"Guo, who served as mayor of a town north of Manila, was found guilty of overseeing a Chinese-operated online gambling centre where hundreds of people were forced to run scams or risk torture. The sprawling complex which included office buildings, luxury villas and a large swimming pool was raided in March 2024 after a Vietnamese worker escaped and called police. More than 700 Filipinos, Chinese, Vietnamese, Malaysians, Taiwanese, Indonesians and Rwandans were found on site, along with documents allegedly showing that Guo was president of a company that owned the compound."
"All eight defendants, some of whom were foreign nationals, were sentenced to life in prison, state prosecutor Olivia Torrevillas said outside a regional courthouse in Manila. After over just one year, the court ... gave us a favourable decision.
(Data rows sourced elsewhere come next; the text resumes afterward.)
| Formula | Functional | Remark | Result |
|---|---|---|---|
| V2AlC(0001) contact on c-BN(110) | r²SCAN+rVV10 with HSE06 band edges | this method failed a lab check: a barrier's change between two metals on one substrate | n-type barrier height 3.17 eV; p-type barrier height 2.62 eV |
| interface between a-Hf0.6Mg0.4O1.6 and 4H-SiC | r²SCAN with hybrid band edges | a learned potential made the glass; this method failed a lab check: barrier for electrons | conduction band offset ΔE_c (positive if lower in 4H-SiC) 0.804 eV |
| P63/mmc Hf(0001) on Ia-3 Dy2O3(110) | r²SCAN+rVV10 with HSE06 band edges | this method failed a lab check: a barrier's change between two metals on one substrate; 4f levels left out | n-type barrier height 1.11 eV; p-type barrier height 4.38 eV |
| Ni(100) contact on BaSrTi2O6(110) [perovskite (100)] | r²SCAN+rVV10 with HSE06 band edges | this method failed a lab check: a barrier's change between two metals on one substrate | n-type barrier height 0.270 eV; p-type barrier height 3.04 eV |
| Co2Si(101) contact on SrCuAs(11-20) | r²SCAN+rVV10 with HSE06 band edges | this method failed a lab check: a barrier's change between two metals on one substrate | n-type barrier height 0.339 eV; p-type barrier height 0.186 eV |
| Pt(111) on TeO2(101) (paratellurite structure) | r²SCAN+rVV10 with HSE06 band edges | - | n-type barrier height 2.14 eV |
| Cmcm TaB(111) on P-3m1 Pr2O2S(0001), fit 2 | r²SCAN+rVV10 with HSE06 band edges | this method failed a lab check: a barrier's change between two metals on one substrate; 4f levels left out | n-type barrier height 0.938 eV; p-type barrier height 2.94 eV |
| V2AlC(0001) contact on Mg2GeO4(111) | r²SCAN+rVV10 with HSE06 band edges | this method failed a lab check: a barrier's change between two metals on one substrate | n-type barrier height 1.54 eV; p-type barrier height 3.71 eV |
| RuAl(110) contact on MoO3(100) | r²SCAN+rVV10 with HSE06 band edges | this method failed a lab check: a barrier's change between two metals on one substrate | n-type barrier height 0.204 eV; p-type barrier height 3.00 eV |
| Fm-3m Cu(111) on C2/c ZnSiO3(100) | r²SCAN+rVV10 with HSE06 band edges | this method failed a lab check: a barrier's change between two metals on one substrate | n-type barrier height 2.23 eV; p-type barrier height 3.32 eV |
| Bi on GaP(110) | r²SCAN with HSE06 band edges | this method failed a lab check: a barrier's change between two contacts on one III–V crystal; this method failed a lab check: a barrier's change between two nitrides or other such compounds on Si or Ge | n-type barrier height 1.39 eV; p-type barrier height 0.849 eV |
| TiN(100) contact on NaRhO2(10-14) | r²SCAN+rVV10 with HSE06 band edges | this method failed a lab check: a barrier's change between two metals on one substrate | n-type barrier height 0.528 eV; p-type barrier height 2.72 eV |
| ZrN(100) contact on cubic C(100), lattice match 4 | r²SCAN+rVV10 with HSE06 band edges | this method failed a lab check: a barrier's change between two metals on one substrate | n-type barrier height 4.16 eV; p-type barrier height 1.14 eV |
| Ag(111)/wolframite-structured ZnWO4(010) | r²SCAN+rVV10 with HSE06 band edges | - | n-type barrier height 0.714 eV |
| Ag(100) contact on BaZnOS(010) | r²SCAN+rVV10 with HSE06 band edges | this method failed a lab check: a barrier's change between two metals on one substrate | n-type barrier height 0.716 eV; p-type barrier height 2.66 eV |
| Ru(10-10) contact on Ba4As2O(001), lattice match 3 | r²SCAN+rVV10 with HSE06 band edges | this method failed a lab check: a barrier's change between two metals on one substrate | n-type barrier height -0.0702 eV; p-type barrier height 1.20 eV |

Simulation summary

[DFT (PBEsol)] cubic Mg2Ge, uniaxial strain ∥ [001]: +1%: optical absorption threshold at 10 per micron = 1.681 eV, reflectance at 589 nm = 52.55 %, 589 nm refractive index = 5.871, absorption index k at 589 nm = 1.510, 193 nm refractive index = 0.419, absorption index k at 193 nm = 2.100 [experiment: unstrained Mg2Ge (Fm-3m): refractive index 3.73]
[r2SCAN+rVV10] Sc2MnTeO8 [Cmmm, #65], FM state: optical absorption threshold at 10 per micron = 2.874 eV, reflectance at 589 nm = 20.08 %, 589 nm refractive index = 2.614, absorption index k at 589 nm = 0.149, 193 nm refractive index = 2.189, absorption index k at 193 nm = 1.099
[DFT (PBEsol)] Be6CdHgSe8 [F-43m, #216], lattice fixed to that of Be6CdHgS8: optical absorption threshold at 10 per micron = 3.019 eV, reflectance at 589 nm = 26.64 %, 589 nm refractive index = 3.131, absorption index k at 589 nm = 0.076, 193 nm refractive index = 2.803, absorption index k at 193 nm = 2.629
[r2SCAN+rVV10] C3H3BrO2 [Cmc21, #36], at 1 GPa: optical absorption threshold at 10 per micron = 3.229 eV, reflectance at 589 nm = 11.30 %, 589 nm refractive index = 2.013, absorption index k at 589 nm = 0.000, 193 nm refractive index = 1.704, absorption index k at 193 nm = 0.930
When the sublimation 1/2 Fe2(C4H14NSi2)4(s) → FeC8H28N2Si4(g) (C4H14NSi2 has SMILES C[SiH](C)[N-][SiH](C)C) (molecular solid, space group: P-1, formula units per primitive cell: 1) is calculated with r2SCAN+rVV10//rev-vdW-DF2 (remark: the same calculation in rev-vdW-DF2 missed its lab check on differences between like compounds; the crystal's bond lengths may be wrong, to judge by measurements), the electronic sublimation energy (no vibrational corrections) is 187.2 kJ mol⁻¹ and the ΔH_subl at 298 K (est., static energy less 2RT) is 182.2 kJ mol⁻¹.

Alice [Guo] was convicted along with seven other co-accused. Life imprisonment, Torrevillas said, declining to name Guo's co-defendants due to a confidentiality law."
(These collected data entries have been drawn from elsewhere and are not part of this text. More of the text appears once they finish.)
First-principles data

| formula | space group | case | theory | remark | result | experiment |
|---|---|---|---|---|---|---|
| ZnMoN2 | P63/mmc | - | r²SCAN | - | hole mass (harmonic mean over directions) 0.795 m_e | - |
| Cd2 Hg1 La1 Si1 | I4mm | - | PBEsol | - | calculated band gap 0.00 eV | - |
| Ag1 Ca2 N1 Rh1 | P4/mmm | - | SG4 | - | lowest optical phonon at the zone centre (negative if imaginary) 37.26 cm⁻¹ | - |
| LiO | C2/m | at 6 GPa | HSE06 | - | calculated band gap 5.14 eV | LiO (P63/mmc) at ambient pressure: optical gap = 3.0 eV (powder, 295 K, UV/Vis diffuse reflectance) |
| Na2Ga2O2SSe | Pm | +2% biaxial strain in the (001) plane, other dimensions held | GW (G0W0 from PBE) | - | calculated band gap 3.91 eV | - |
| emplectite (CuBiS2) | - | - | PBEsol | - | volume 21.2 Å³ per atom | volume = 21.81 Å³/atom (diffraction) |
| WAuSe4 | P2/m | - | r2SCAN+rVV10 | - | volume 22.8 Å³ per atom | - |
| Al2 Fe9 Zn1 | P-3m1 | - | MACE-MPA-0 (machine-learned potential) | - | energy of formation -0.10 eV per atom | - |
| ScZr2Zn | I-4m2 | - | SCAN | - | density of states within about 0.2 eV of the Fermi level 1.098 states/eV per atom; mean Fermi velocity 2.584 10⁵ m/s | - |
| Cd2 Mn1 S3 | P6_3mc | +3% equibiaxial strain in (11-20), other strain components zero | PBEsol | not the ground state | net moment 0.83 μB per atom | - |
| Ni1 Ru1 Sc2 | Fm-3m | - | PBEsol | doubtful: two programs disagree under PBEsol | resistivity at 300 K 5.2 μΩ cm | - |
| CH3Cl | Cmc2_1 | external pressure of 3 GPa | rVV10 | - | calculated smallest direct gap 5.636 eV | - |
Computed values

1. Ag8Y3 in C2/m, monoclinic: HSE theoretical band gap 0.00 eV
2. CdO in P63/mmc, (11-20) surface, 9.6 Å film: HSE theoretical band gap 1.41 eV [lab value: bulk CdO (Fm-3m): optical gap 2.1 eV (mostly optical data, may exceed electronic gap)]
3. (110)-oriented AlPtY2 surface in P4/mmm, tetragonal, 12.5 Å film: HSE theoretical band gap 0.00 eV
4. (010)-oriented Ag2Te3 surface in Immm, orthorhombic, 4.3 Å film: MS-PBEl theoretical band gap 0.00 eV
5. (110)-oriented delta-lithium aluminum oxide surface, 8.2 Å film: GW (G0W0 from r²SCAN) (remark: doubtful) theoretical band gap 6.81 eV
6. ReMoS4 in Pm, monoclinic, isolated sheet, 1 layer: rev-vdW-DF2 theoretical band gap 0.33 eV
7. CuPd8, (110) thin film, about 12 Å thick ({100} on the underlying cubic axes): LDA theoretical band gap 0.00 eV
8. (10-10)-oriented InAu2La surface in P6_3/mmc, hexagonal, 12.5 Å film: BEEF-vdW theoretical band gap 0.00 eV
9. (10-10)-oriented Au2PdLa3Mg3 surface in P-62m, hexagonal, 6.7 Å film: r²SCAN theoretical band gap 0.00 eV
10. (11-20)-oriented KAsSeO6 surface in P312, trigonal, 9.7 Å film: r²SCAN theoretical band gap 2.73 eV
11. CrHfS2Te2 in P2/m, monoclinic, isolated sheet, 1 layer: HSE theoretical band gap 0.00 eV
12. (010)-oriented NaHClBr surface in Cm, monoclinic, 8.8 Å film: HSE theoretical band gap 5.54 eV
13. (001)-oriented BiCa2F surface in P2_1/c, monoclinic, 3.4 Å film: HSE theoretical band gap 1.42 eV
14. (10-10)-oriented PbCa2Br6 surface in P-31m, trigonal, 12.6 Å film: HSE theoretical band gap 4.64 eV
15. Zr3O2 in R-3c, rhombohedral: HSE theoretical band gap 0.00 eV
16. PdBa2PH in P2_1/m, monoclinic: N12-SX theoretical band gap 0.85 eV
17. KNaPdSe2 in Cmc21, (110) surface, 7.1 Å film: HISS theoretical band gap 1.43 eV
18. La2NiCuGe2 in P-6m2: r²SCAN+rVV10 theoretical band gap 0.00 eV
19. (100)-oriented Al2Zn2Mg surface in I4/mmm, tetragonal, 11.6 Å film: optB86b-vdW theoretical band gap 0.00 eV
20. TlHCl2 in P2_1/m, monoclinic, isolated sheet, 3 layers: HISS+SOC theoretical band gap 4.21 eV
21. (110)-oriented CoKRb2H6 surface in Fm-3m, cubic, 8.8 Å film: r²SCAN+rVV10 theoretical band gap 1.45 eV
22. (101)-oriented GaNb4Ge surface in P4/mcc, tetragonal, 10.0 Å film: vdW-DF2 theoretical band gap 0.00 eV
23. (110)-oriented Al2RhTa surface in P4/mmm, tetragonal, 4.1 Å film: HSE theoretical band gap 0.00 eV
24. (0001)-oriented In3Rh2 surface in P-3m1, trigonal, 5.5 Å film: HSEsol theoretical band gap 0.00 eV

"A spokesperson for the Philippine Anti-Organised Crime Commission told reporters in a group chat that Guo and three others had been convicted of organising trafficking inside the compound. Four more were found guilty of acts of trafficking, the spokesperson said. Guo, 35, was arrested by Indonesian police in September 2024 after fleeing the Philippines. Although she was elected mayor of Bamban town, the site of the scam centre, a Manila court ruled in June that as a Chinese citizen Guo was never eligible for the position."
Alice Guo, posing as a Filipina and elected mayor of a town north of Manila, was found to have overseen a Chinese-operated online gambling centre where hundreds were forced to run scams under threat of torture. Authorities raided a sprawling compound in March 2024 after a Vietnamese worker escaped; more than 700 people of various nationalities were discovered and documents linked Guo to the company owning the site. Eight defendants were sentenced to life imprisonment. Guo fled the Philippines and was arrested in Indonesia in September 2024; a Manila court ruled she was ineligible to be mayor as a Chinese citizen.